For the reasons described below, Defendants' May 4, 2021, motion to dismiss and to strike (ECF No. 60) is DENIED as moot, as a technical matter. Plaintiff's motion for leave to amend his complaint and file the Proposed SAC is GRANTED in part and DENIED in part. Specifically, Plaintiff must remove paragraphs 12, 15, and 18 of the proposed SAC, which describe the individual Defendants' alleged prior criminal convictions; and Plaintiff cannot proceed on Counts 7 (statutory theft) and 8 (conversion), as amendment of the complaint with respect to those claims is futile. The revised SAC shall be filed by March 14, 2022.

I. RELEVANT BACKGROUND

Plaintiff is a licensed domestic home care professional who worked for Defendants as a home healthcare worker. ECF No. 29, FAC ¶ 8; ECF No. 130-2, Proposed SAC ¶ 8. Plaintiff filed this action on February 28, 2020. ECF No. 1. The parties' Rule 26(f) Report, which the Court adopted in relevant part, provided that Plaintiff could move to amend his complaint until March 5, 2021. ECF No. 22 at 3 (Rule 26(f) Report); ECF No. 31 (Scheduling Order). On February 26, 2021, Plaintiff filed a motion for leave to file the FAC. ECF No. 25. On April 14, 2021, the Court held that the FAC was a permitted amendment under Federal Rule of Civil Procedure 15(a)(1) and deemed the FAC to be the operative complaint.
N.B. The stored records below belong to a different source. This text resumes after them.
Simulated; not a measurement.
{"formula": "TlAs3O8", "space_group": "P-3", "property": "effective masses", "method": {"name": "r²SCAN without spin–orbit coupling or phonons, as the bare bands' conductivity masses, averaged over each edge's carriers at 300 K", "program": "The DFT code and BoltzTraP2 26.3.1", "known_error": "We have no test on bands as narrow as its holes', whose masses depend strongly on the functional, and whose real carriers often hop as small polarons, while in our tests the electrons' masses of 12 semiconductors were 8% off HSE06's."}, "notes": ["A carrier's mass is the harmonic mean over directions.", "The distance to the next band is the least at one k-point, among the states within 0.1 eV of the edge.", "Coordinates of k are in the reciprocal axes of the conventional cell.", "The remaining notes are on the crystal's structure and ground state.", "The gap in r²SCAN is typically 20 to 30% too narrow, by our tests."], "structure": {"cell": {"a": 4.787, "c": 8.855}, "sites": [["Tl", "1a", 0, 0, 0], ["As", "1b", 0, 0, 0.5], ["As", "2d", "1/3", "2/3", 0.3103], ["O", "2d", "1/3", "2/3", 0.1261], ["O", "6g", 0.0155, 0.3145, 0.3782]], "relaxed_in": "r²SCAN", "starting_structure": "a calculated one from the Alexandria database"}, "values": {"electron_mass_mₑ": 0.85, "electron_masses_by_direction_mₑ": {"in the ab plane": 0.67, "along c": 1.8}, "electron_density_of_states_mass_mₑ": 0.85, "effective_density_of_conduction_states_at_300_K_per_cm3": 2e+19, "conduction_bottom_at": "A", "distance_to_the_next_conduction_band_eV": 1.81, "hole_mass_mₑ": 3.5, "hole_masses_by_direction_mₑ": {"in the ab plane": 3.6, "along c": 3.5}, "hole_density_of_states_mass_mₑ": 5.9, "effective_density_of_valence_states_at_300_K_per_cm3": 3.6e+20, "valence_top_at": "near k = (0.67, −0.33, 0.2)", "distance_to_the_next_valence_band_eV": 0.94}, "ground_state": {"method": "r²SCAN", "program": "dft", "energy_above_hull_meV_per_atom": 13, "magnetic_order": "none"}, "run_times": {"this_property": ["r²SCAN single point with band energies, 3 runs (12 atoms, 75 k-points): from 5 s (bands at 1 k-point) to 15 s (bands at 64 k-points) on 4 vCPUs, summing to 29 s.", "r²SCAN single point with band energies, 3 runs (12 atoms, 75 k-points): from 7 s (bands at 294 k-points) to 10 s (bands at 320 k-points) on 16 vCPUs, summing to 26 s.", "BoltzTraP2, band interpolation and Boltzmann transport (12 atoms, 2 bands, 386 irreducible k-points): 5 s on 4 vCPUs (Intel Xeon).", "Together these used 9.2 vCPU-minutes."]}}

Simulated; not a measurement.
{"formula": "Ti3N2", "space_group": "R-3m", "property": "band gap", "method": {"name": "HSE06, without phonons or spin–orbit coupling", "program": "dft", "known_error": "In our tests HSE06 closed several narrow gaps, of up to 0.3 eV, and an optical one of 0.75 eV. A zero can also be false where the real crystal has a lower symmetry."}, "notes": ["The calculation keeps the crystal's symmetry, so it could miss a gap that needs orbitals or charges to order, or atoms to pair."], "values": {"band_gap_eV": 0.0}, "structure": {"cell": {"a": 2.997, "c": 21.503}, "sites": [["Ti", "3a", 0, 0, 0], ["Ti", "6c", 0, 0, 0.2221], ["N", "6c", 0, 0, 0.391]], "relaxed_in": "r²SCAN", "starting_structure": "a guess, made by putting other elements into another crystal's structure, and relaxing or resizing it with learned potentials"}, "ground_state": {"method": "r²SCAN", "program": "dft", "energy_above_hull_meV_per_atom": 10, "band_gap_eV": 0.0, "magnetic_order": "none"}, "run_times": {"this_property": ["HSE06 single point with band energies (5 atoms, 432 k-points, bands at 8 k-points): 66 s on 16 vCPUs (AMD EPYC).", "HSE06 single point (5 atoms, 432 k-points): 18 s on 16 vCPUs (AMD EPYC).", "Together these used 22 vCPU-minutes."]}}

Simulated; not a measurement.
{"formula": "PtInGe", "space_group": "C2/m", "property": "Bader charges", "method": {"name": "r²SCAN, with Bader's analysis of the density", "program": "our DFT code", "known_error": "In our tests on over 100 crystals, our DFT code's and VASP's mean charges of an element differed by 0.01 e in the median, and by about 0.3 e at most, in perchlorates, where our DFT code's match a calculation with all the electrons."}, "notes": ["A Bader charge is not an oxidation state: in a salt it's usually smaller, and in an alloy it also counts how the atoms share the space.", "Our own script averages the atoms' charges, and gives any maximum of the density on a bond between two like atoms of a non-metal or metalloid to those atoms.", "Electrons between the atoms, as in an electride, count as an atom's unless the density has a maximum there.", "The values leave out spin–orbit coupling."], "caution": "The crystal's structure or ground state is in some doubt; see the notes after the results.", "values": {"mean_charges_e": {"Pt": -1.12, "In": 0.69, "Ge": 0.43}, "mean_basin_volumes_Å3": {"Pt": 22.3, "In": 18.1, "Ge": 16.5}}, "structure": {"cell": {"a": 9.277, "b": 3.831, "c": 7.617, "beta": 122.73}, "sites": [["Pt", "4i", 0.1686, 0, 0.2223], ["In", "4i", 0.4081, 0, 0.1154], ["Ge", "4i", 0.1542, 0, 0.549]], "relaxed_in": "r²SCAN", "starting_structure": "a calculated one from the Alexandria database"}, "ground_state": {"method": "r²SCAN", "program": "our DFT code", "energy_above_hull_meV_per_atom": 41, "magnetic_order": "none"}, "notes_on_the_results": {"notes": ["The remaining notes are on the crystal's structure and ground state.", "Another structure of this formula, one from Alexandria in space group P4/nmm, lies 16 meV per atom below the crystal."]}, "run_times": {"this_property": ["Our DFT code, r²SCAN single point with Bader charges (6 atoms, 800 k-points): 52 s on 4 vCPUs (Intel Xeon)."]}}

ECF No. 44. On May 4, 2021, Defendants moved to strike certain allegations of the FAC; moved to dismiss Counts 4, 7, and 8 of the FAC; and moved to dismiss the collective action and class action allegations of the FAC. ECF No. 60. The Court did not rule on that motion before the case was transferred to the undersigned, and it remains pending. On January 14, 2022, Plaintiff filed a motion for leave to amend his complaint again and file the Proposed SAC, which Defendants oppose in part. ECF Nos. 130, 131.
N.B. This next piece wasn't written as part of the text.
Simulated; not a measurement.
{"formula": "YCd4O(BO3)3", "space_group": "Cm", "property": "an insulator's gap by self-consistent GW, the same whatever the starting functional", "method": {"name": "QSGW, starting from the crystal as relaxed in r²SCAN", "program": "VASP 6.6.1; our DFT code", "as_run": ["QSGW, by VASP on top of our DFT code's G₀W₀, on the structure that r²SCAN relaxed in our DFT code, without spin–orbit coupling or phonons. Starting from HSE06, the levels and orbitals are iterated in both G and the screening."], "by_quantity": ["band gap, least direct gap: QSGW"], "in_general": "Quasiparticle self-consistent GW iterates the levels and orbitals until they reproduce themselves, so it doesn't depend on the starting functional. Its screening lacks the attraction between electrons and holes and is too weak, so its gaps were 0.55 eV wider than measured ones on average over 154 crystals (Großmann and colleagues, 2025). Spin–orbit coupling and phonons, which both narrow gaps, are left out. Our DFT code calculates the first step and VASP the further cycles. Our own scripts extrapolate the first step in plane waves and k-points, add the cycles' change, corrected for their coarse mesh, and interpolate onto denser bands."}, "notes": ["QSGW, by VASP on top of our DFT code's G₀W₀, on the structure that r²SCAN relaxed in our DFT code, without spin–orbit coupling or phonons. Starting from HSE06, the levels and orbitals are iterated in both G and the screening."], "values": {"band_gap_by_QSGW_in_eV": 5.8, "least_direct_gap_by_QSGW_in_eV": 5.97}, "structure": {"cell": {"a": 7.924, "b": 15.726, "c": 3.491, "beta": 99.99}, "sites": [["Y", "2a", 0.0006, 0, -0.0041], ["Cd", "4b", 0.1401, 0.3882, 0.3351], ["Cd", "4b", 0.2615, 0.184, 0.6337], ["B", "2a", 0.3693, 0, 0.7062], ["B", "4b", 0.4513, 0.3039, 0.0868], ["O", "2a", 0.195, 0, 0.5832], ["O", "2a", 0.8236, 0, 0.4231], ["O", "4b", 0.0879, 0.1417, 0.0681], ["O", "4b", 0.2901, 0.324, 0.8919], ["O", "4b", 0.4556, 0.0763, 0.7671], ["O", "4b", 0.476, 0.2323, 0.3129]], "relaxed_in": "r²SCAN", "starting_structure": "a measured one from the Crystallography Open Database"}, "notes_on_the_results": {"notes": ["Band gap by QSGW: 5.80 eV, indirect, from the zone-boundary point k = (0, 1, 0) to Γ. The least direct gap is 5.97 eV, at Γ. Here k is in the reciprocal axes of the conventional cell.", "Between the two edge states HSE06 gives a gap of 3.75 eV, one step of GW from it gives 4.84 and QSGW gives 5.80."], "on_the_method": {"caveats": ["The numerical error is about ±0.16 eV, its largest part from the cycles' k-mesh."], "uncertainty_of_the_calculation": {"band gap": "0.16 eV"}}}, "run_times": {"this_calculation": ["Our DFT code, G₀W₀@HSE06 quasiparticle energies with their ground state, 2 runs (18 atoms, 566 bands, 100 eV screening cutoff): 80 s (32 k-points) and 1.8 min (16 k-points) on 16 vCPUs.", "Our DFT code, G₀W₀@r²SCAN quasiparticle energies with their ground state, 3 runs (18 atoms, 3 k-points): from 13 s (566 bands, 100 eV screening cutoff) to 49 s (1,111 bands, 165 eV screening cutoff) on 4 vCPUs (Intel Xeon), summing to 88 s.", "Our DFT code, G₀W₀@r²SCAN quasiparticle energies with their ground state (18 atoms, 3 k-points, 2,119 bands, 260 eV screening cutoff): 39 s on 16 vCPUs (AMD EPYC).", "Our DFT code, r²SCAN single point with band energies, 2 runs (18 atoms, 48 k-points): 11 s (bands at 2 k-points) and 18 s (bands at 10 k-points) on 4 vCPUs."]}}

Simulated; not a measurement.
{"formula": "Mn2(TeO3)Br2", "space_group": "P2_1/m", "property": "band gap", "method": {"name": "HSE06, without phonons or spin–orbit coupling, but for the values that name the coupling", "program": "dft", "known_error": "We have no test on such magnets, and in our tests on 44 magnetic insulators of 3d metals HSE06 missed the measured gap by 0.7 eV on average."}, "notes": ["Whether the gap is direct is judged in the zone of the magnetic cell, which is twice as large as the crystal's primitive cell and folds its bands.", "Excitations within a partly filled d shell can absorb light far below this gap.", "That is with the moments along c, and is only an estimate, since a magnet's band edges may be other states in the two methods.", "The remaining notes are on the crystal's structure and ground state.", "r²SCAN+U+rVV10 can choose the wrong magnetic order, or give one to a crystal that really has none."], "values": {"band_gap_eV": 3.83, "gap_type": "indirect", "least_direct_gap_eV": 3.87, "band_gap_with_spin_orbit_eV": 3.77, "sizes_of_the_largest_moments_within_atomic_spheres_μB": {"Mn": 4.22}}, "structure": {"cell": {"a": 5.418, "b": 6.863, "c": 8.382, "beta": 106.15}, "sites": [["Mn", "2a", 0, 0, 0], ["Mn", "2e", 0.2862, 0.25, 0.7995], ["O", "2e", 0.2646, 0.25, 0.0732], ["O", "4f", 0.2647, 0.546, 0.8555], ["Te", "2e", 0.5969, 0.25, 0.242], ["Br", "2e", 0.1589, 0.25, 0.4773], ["Br", "2e", 0.754, 0.25, 0.7589]], "relaxed_in": "r²SCAN+U+rVV10 (U = 1.7 eV on Mn)", "starting_structure": "a guess, made by putting other elements into another crystal's structure, and relaxing or resizing it with learned potentials"}, "ground_state": {"method": "r²SCAN+U+rVV10", "program": "dft", "energy_above_hull_meV_per_atom": 11, "band_gap_eV": 2.97, "band_gap_with_spin_orbit_eV": 2.91, "magnetic_order": "antiferromagnetic"}, "notes_on_the_results": {"notes": ["The gap with spin–orbit coupling is HSE06's, less the 0.06 eV that the coupling takes from the gap in r²SCAN+U+rVV10 on this structure."]}, "run_times": {"this_property": ["HSE06 single point with band energies (32 atoms, 12 k-points, bands at 6 k-points, spin-polarised): 56 s on 32 vCPUs (Intel Xeon)."]}}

In the FAC and Proposed SAC, Plaintiff alleges that, while he worked for Defendants, he was assigned to work with one particular client. FAC ¶¶ 30, 33-34, 47; Proposed SAC ¶¶ 30, 33- 34, 47. Plaintiff claims that he and Defendant Johnson negotiated Plaintiff's wages, which would be $1,000 per week paid biweekly plus “an amount equivalent to 40% of the total annual amount of the client contract (after expenses), ” which was to be paid to Plaintiff on a quarterly basis on or before thirty days after the end of every quarter. FAC ¶ 35; Proposed SAC ¶ 35. This appears to have been an oral contract. Later, Plaintiff entered into an employment agreement with Defendants that mentioned the $1,000/week pay and a rate of $12 per hour for “any additional hours” Plaintiff worked, but not the 40% of the annual amount of the client contract. FAC ¶ 36; Proposed SAC ¶ 36. Plaintiff alleges that, during his tenure working for Defendants, he received no overtime pay. FAC ¶ 47; Proposed SAC ¶ 47. He also alleges that he was paid substantially less than was agreed for his quarterly payments. FAC ¶ 48; Proposed SAC ¶ 48. Plaintiff's FAC included collective action allegations and class action allegations that he has now withdrawn. See FAC ¶¶ 75-84; ECF No. 130.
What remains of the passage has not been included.